• Exercise brief: List, in order and in full, every sentence that ends with a question mark in the article on free speech at the University of Wisconsin-Madison.

• Document passage:
##########

Free Speech Friday: The University Cannot Punish Me for My Speech Beyond the University

There are protests at the University of Wisconsin-Madison. (Is this practice for summer 2024?) A petition is circulating. The protestors are upset at a student who was videoed engaged in the thoughtcrime of “racist speech” and they want to ruin her life over it. Students and campus organizations are demanding UW-Madison expel the student after she riffed on a fantasy where, after she kills herself, she goes back and haunts every black person who ever wronged her and make them pick cotton until they die of thirst. Her rant, expressed through what appear to be tears (there is some pain there), is peppered with the racial slur “nigger.”

So is vandalism

Despite calls from numerous students and organizations for the expulsion of the student, university officials have stated that the speech in question is protected under the law. On Monday, UW-Madison released a statement saying that it is unable to restrict the content of personal social media posts made by students and employees or take action against posts that are not unlawful. In a subsequent email statement on the following day, LaVar Charleston, UW-Madison’s deputy vice chancellor of the diversity and inclusion, reiterated the university’s stance, explaining that “the law does not permit the university to punish individuals for words spoken in private spaces, even when those words are racist or hateful.”

Charleston’s statement to students is troubling given that he only references “words spoken in private spaces.” To be sure, the UW System cannot control citizens beyond its reach. But the principle of free speech must apply even more so public speech. The student the mob is hounding is a citizen of a republic with a bill of rights that enshrines her freedom to express herself without abridgment. Surely the deputy vice chancellor for diversity and inclusion (a position that sounds like it’s from Orwell’s Nineteen Eighty-Four) misspoke. Why is the university even commenting on what a student said? To try to keep histrionic personalities from burning down the campus? Are they trying to continue the ruination of the student’s reputation?

Not that this would trump the First Article of US Bill of Rights, amendments to the US Constitution that protect the fundamental freedoms of people, but authorities are noting (albeit sounding regretful over having to do so) that the current administrative code of the UW System Board of Regents provides little regulation of student “hate speech.” Chapter UWS 17 of the code, which outlines actions that can result in disciplinary action for nonacademic misconduct, does not specifically address “hate speech” on or off campus. Nor should it, authorities should hasten to add. More than this, the very concept of “hate speech” is problematic, and the way in which the authorities are speaking in this case assumes its validity as a category of speech and therefore functions to valorize the legitimacy and utility of the term.

##########

• Dataset excerpts:
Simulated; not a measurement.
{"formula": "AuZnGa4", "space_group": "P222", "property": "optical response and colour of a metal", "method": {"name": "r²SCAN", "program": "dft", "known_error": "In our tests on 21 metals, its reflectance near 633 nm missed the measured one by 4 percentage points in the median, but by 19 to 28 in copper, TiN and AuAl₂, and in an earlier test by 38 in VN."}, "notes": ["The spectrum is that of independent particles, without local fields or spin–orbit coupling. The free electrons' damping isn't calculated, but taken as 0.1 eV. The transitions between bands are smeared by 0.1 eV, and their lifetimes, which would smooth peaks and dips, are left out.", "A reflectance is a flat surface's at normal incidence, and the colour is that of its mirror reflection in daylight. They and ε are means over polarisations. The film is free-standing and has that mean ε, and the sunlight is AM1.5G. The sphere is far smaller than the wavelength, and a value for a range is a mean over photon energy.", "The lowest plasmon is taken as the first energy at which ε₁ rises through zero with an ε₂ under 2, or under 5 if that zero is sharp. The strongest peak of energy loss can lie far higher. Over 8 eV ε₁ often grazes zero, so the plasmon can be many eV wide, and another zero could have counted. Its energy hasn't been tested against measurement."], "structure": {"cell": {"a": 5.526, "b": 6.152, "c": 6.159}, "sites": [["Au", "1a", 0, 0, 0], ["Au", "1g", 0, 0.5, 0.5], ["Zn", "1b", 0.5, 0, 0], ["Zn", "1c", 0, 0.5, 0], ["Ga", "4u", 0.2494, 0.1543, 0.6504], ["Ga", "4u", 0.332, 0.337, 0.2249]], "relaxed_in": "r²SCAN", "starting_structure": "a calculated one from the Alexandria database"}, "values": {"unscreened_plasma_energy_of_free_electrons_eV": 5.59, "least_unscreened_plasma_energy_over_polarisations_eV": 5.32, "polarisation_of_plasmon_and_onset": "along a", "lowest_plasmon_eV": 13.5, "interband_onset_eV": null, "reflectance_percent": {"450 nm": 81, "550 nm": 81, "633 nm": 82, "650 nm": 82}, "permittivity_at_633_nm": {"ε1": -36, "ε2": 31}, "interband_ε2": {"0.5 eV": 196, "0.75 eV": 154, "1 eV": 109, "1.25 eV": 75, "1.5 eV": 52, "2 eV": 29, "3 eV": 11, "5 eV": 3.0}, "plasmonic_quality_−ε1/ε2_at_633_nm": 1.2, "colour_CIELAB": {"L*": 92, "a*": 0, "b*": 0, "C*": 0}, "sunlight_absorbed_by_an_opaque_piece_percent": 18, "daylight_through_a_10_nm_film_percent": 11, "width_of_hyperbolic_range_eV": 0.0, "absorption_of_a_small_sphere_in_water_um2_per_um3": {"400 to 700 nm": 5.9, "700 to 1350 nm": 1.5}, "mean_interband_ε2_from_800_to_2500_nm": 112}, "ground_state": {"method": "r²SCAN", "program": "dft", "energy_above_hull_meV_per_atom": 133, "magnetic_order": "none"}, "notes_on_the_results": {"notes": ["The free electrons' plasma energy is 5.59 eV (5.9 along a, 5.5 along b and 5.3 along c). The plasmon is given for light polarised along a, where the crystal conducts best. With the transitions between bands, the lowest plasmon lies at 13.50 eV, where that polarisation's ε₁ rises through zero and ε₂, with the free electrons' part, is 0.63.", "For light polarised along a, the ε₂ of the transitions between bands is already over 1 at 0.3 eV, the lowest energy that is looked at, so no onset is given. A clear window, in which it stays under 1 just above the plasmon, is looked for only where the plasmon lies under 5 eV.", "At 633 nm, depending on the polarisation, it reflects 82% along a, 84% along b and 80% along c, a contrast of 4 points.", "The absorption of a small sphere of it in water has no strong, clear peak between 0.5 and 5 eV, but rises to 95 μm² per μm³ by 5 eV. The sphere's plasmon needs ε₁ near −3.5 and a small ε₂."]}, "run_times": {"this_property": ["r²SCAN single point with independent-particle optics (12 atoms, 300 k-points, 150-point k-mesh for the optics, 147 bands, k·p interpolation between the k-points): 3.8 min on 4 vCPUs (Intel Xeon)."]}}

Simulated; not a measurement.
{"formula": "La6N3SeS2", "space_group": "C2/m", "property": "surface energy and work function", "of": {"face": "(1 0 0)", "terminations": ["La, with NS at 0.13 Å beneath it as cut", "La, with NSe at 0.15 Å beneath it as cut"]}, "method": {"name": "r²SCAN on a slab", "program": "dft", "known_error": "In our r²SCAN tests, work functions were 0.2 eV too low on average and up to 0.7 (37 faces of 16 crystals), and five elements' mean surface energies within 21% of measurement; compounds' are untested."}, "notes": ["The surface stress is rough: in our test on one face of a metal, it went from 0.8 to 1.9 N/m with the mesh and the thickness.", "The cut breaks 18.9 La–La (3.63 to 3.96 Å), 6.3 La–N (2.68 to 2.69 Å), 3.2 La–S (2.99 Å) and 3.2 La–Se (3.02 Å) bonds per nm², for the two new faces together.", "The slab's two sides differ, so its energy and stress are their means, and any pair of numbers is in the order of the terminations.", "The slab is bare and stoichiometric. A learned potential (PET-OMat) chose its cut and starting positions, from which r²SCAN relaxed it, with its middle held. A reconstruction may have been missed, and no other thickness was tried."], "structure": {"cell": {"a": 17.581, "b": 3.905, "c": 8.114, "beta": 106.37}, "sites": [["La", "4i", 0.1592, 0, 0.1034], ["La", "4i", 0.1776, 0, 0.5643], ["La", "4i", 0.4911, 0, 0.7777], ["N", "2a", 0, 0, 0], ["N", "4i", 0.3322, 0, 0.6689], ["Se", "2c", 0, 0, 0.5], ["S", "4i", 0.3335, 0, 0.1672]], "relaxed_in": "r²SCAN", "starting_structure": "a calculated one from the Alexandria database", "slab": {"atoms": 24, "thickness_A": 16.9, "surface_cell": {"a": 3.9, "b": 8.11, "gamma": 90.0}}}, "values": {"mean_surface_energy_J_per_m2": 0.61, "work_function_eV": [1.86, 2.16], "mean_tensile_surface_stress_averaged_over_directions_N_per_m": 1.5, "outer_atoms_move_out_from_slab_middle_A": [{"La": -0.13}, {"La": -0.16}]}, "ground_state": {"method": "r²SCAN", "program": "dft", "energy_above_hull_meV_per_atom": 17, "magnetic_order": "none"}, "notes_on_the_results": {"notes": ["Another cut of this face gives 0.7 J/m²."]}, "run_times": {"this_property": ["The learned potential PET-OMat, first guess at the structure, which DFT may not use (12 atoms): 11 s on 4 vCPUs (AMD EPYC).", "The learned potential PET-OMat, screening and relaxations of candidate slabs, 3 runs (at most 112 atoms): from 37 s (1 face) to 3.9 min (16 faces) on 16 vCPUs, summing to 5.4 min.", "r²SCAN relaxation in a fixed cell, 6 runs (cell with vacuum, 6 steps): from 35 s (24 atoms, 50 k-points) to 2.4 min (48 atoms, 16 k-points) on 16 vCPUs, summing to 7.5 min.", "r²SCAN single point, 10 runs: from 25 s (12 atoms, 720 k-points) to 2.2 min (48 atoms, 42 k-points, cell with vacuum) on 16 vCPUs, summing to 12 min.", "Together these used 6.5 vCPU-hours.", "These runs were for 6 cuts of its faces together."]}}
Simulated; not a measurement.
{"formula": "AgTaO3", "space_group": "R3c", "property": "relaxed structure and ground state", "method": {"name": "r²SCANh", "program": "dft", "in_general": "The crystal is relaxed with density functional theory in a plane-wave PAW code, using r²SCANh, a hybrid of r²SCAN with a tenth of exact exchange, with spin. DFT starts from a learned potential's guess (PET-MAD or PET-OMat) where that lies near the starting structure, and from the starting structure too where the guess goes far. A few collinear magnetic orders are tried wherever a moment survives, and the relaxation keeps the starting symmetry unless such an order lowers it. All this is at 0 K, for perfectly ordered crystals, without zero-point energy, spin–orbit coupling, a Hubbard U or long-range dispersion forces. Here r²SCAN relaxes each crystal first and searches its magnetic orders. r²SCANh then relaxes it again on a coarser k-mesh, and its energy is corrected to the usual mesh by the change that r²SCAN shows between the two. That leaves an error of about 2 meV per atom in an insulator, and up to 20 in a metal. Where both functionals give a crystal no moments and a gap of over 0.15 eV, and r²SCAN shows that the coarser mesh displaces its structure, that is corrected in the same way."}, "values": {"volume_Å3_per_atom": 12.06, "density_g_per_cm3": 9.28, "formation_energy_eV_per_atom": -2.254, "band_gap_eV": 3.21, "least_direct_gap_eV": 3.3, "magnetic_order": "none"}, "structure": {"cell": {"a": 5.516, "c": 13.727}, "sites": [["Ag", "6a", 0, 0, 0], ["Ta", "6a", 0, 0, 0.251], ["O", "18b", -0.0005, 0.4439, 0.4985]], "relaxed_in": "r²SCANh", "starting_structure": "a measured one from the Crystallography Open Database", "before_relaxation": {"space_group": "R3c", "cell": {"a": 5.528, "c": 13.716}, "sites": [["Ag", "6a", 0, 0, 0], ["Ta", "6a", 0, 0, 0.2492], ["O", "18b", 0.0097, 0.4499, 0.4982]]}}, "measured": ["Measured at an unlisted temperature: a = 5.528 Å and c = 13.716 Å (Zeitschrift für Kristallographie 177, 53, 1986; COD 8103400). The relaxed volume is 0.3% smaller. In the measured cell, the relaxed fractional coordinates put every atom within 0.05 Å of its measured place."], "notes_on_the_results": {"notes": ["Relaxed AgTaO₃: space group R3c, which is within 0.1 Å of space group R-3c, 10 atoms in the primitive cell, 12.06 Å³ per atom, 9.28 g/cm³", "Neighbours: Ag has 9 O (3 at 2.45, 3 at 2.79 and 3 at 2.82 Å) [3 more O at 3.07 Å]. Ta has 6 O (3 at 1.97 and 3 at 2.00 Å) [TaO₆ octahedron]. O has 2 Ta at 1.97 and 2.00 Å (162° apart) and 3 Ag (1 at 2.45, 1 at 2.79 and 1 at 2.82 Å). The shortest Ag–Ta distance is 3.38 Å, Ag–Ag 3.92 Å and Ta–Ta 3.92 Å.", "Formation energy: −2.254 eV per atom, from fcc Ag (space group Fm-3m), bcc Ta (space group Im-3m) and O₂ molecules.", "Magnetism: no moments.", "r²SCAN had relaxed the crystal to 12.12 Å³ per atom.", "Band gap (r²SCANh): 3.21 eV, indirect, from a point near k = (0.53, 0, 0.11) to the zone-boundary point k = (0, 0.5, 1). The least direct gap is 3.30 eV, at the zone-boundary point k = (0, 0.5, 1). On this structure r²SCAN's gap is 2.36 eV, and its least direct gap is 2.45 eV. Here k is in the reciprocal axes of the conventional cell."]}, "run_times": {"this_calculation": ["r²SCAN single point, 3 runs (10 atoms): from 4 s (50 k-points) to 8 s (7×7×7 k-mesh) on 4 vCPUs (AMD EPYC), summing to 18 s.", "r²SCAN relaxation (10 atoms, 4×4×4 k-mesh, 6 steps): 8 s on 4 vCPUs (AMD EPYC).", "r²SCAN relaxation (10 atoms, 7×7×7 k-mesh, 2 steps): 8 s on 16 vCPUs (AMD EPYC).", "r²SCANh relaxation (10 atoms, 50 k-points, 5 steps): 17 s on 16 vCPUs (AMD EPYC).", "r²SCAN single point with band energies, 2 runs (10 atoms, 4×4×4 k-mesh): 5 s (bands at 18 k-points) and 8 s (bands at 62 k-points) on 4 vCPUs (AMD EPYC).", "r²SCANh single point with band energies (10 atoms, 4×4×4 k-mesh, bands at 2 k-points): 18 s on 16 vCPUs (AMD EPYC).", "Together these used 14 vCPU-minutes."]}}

##########

• Exercise result:
- Is this practice for summer 2024?
- Why is the university even commenting on what a student said?
- To try to keep histrionic personalities from burning down the campus?
- Are they trying to continue the ruination of the student’s reputation?